## To do
Output range, inclusive: from the line containing "In 2.215 0 13.254" to the line containing "In 0 2.138 9.031". Restate those lines from the data below word for word and only those.
■ ■ ■
Relaxed structures: HfIn2

The outermost plane of In on both faces of a (010) film of HfIn2 was replaced by Al, Cd or Sn. The film has 12 atoms in its cell. They relaxed, at the in-plane lattice that an earlier step gave it.

A (010) film of HfIn2, about 14 Å thick, relaxed in PBEsol:
12
Lattice="4.4309 0 0 0 4.2753 0 0 0 24.4431" pbc="T T F"
In 2.215 2.138 6.321
Hf 0 0 6.849
In 2.215 0 8.853
In 0 2.138 8.857
Hf 0 0 11.019
In 2.215 2.138 11.19
In 2.215 0 13.254
Hf 0 2.138 13.424
In 0 0 15.586
In 2.215 2.138 15.59
Hf 0 2.138 17.594
In 2.215 0 18.122

A (010) film of HfIn2, about 14 Å thick, with Al for the outermost In, relaxed in PBEsol:
12
Lattice="4.4309 0 0 0 4.2753 0 0 0 24.8007" pbc="T T F"
Al 2.215 2.138 6.705
Hf 0 0 7.033
In 2.215 0 9.021
In 0 2.138 9.031
Hf 0 0 11.188
In 2.215 2.138 11.374
In 2.215 0 13.427
Hf 0 2.138 13.612
In 0 0 15.769
In 2.215 2.138 15.78
Hf 0 2.138 17.768
Al 2.215 0 18.096

A (010) film of HfIn2, about 14 Å thick, with Cd for the outermost In, relaxed in PBEsol:
12
Lattice="4.4309 0 0 0 4.2753 0 0 0 24.8007" pbc="T T F"
Cd 2.215 2.138 6.572
Hf 0 0 7.044
In 2.215 0 9.014
In 0 2.138 9.015
Hf 0 0 11.19
In 2.215 2.138 11.37
In 2.215 0 13.43
Hf 0 2.138 13.611
In 0 0 15.786
In 2.215 2.138 15.786
Hf 0 2.138 17.757
Cd 2.215 0 18.229

A (010) film of HfIn2, about 14 Å thick, with Sn for the outermost In, relaxed in PBEsol:
12
Lattice="4.4309 0 0 0 4.2753 0 0 0 24.8007" pbc="T T F"
Sn 2.215 2.138 6.459
Hf 0 0 7.01
In 2.215 0 9.038
In 0 2.138 9.038
Hf 0 0 11.183
In 2.215 2.138 11.376
In 2.215 0 13.425
Hf 0 2.138 13.618
In 0 0 15.763
In 2.215 2.138 15.762
Hf 0 2.138 17.791
Sn 2.215 0 18.342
■ ■ ■
## Reply to the task
In 2.215 0 13.254
Hf 0 2.138 13.424
In 0 0 15.586
In 2.215 2.138 15.59
Hf 0 2.138 17.594
In 2.215 0 18.122

A (010) film of HfIn2, about 14 Å thick, with Al for the outermost In, relaxed in PBEsol:
12
Lattice="4.4309 0 0 0 4.2753 0 0 0 24.8007" pbc="T T F"
Al 2.215 2.138 6.705
Hf 0 0 7.033
In 2.215 0 9.021
In 0 2.138 9.031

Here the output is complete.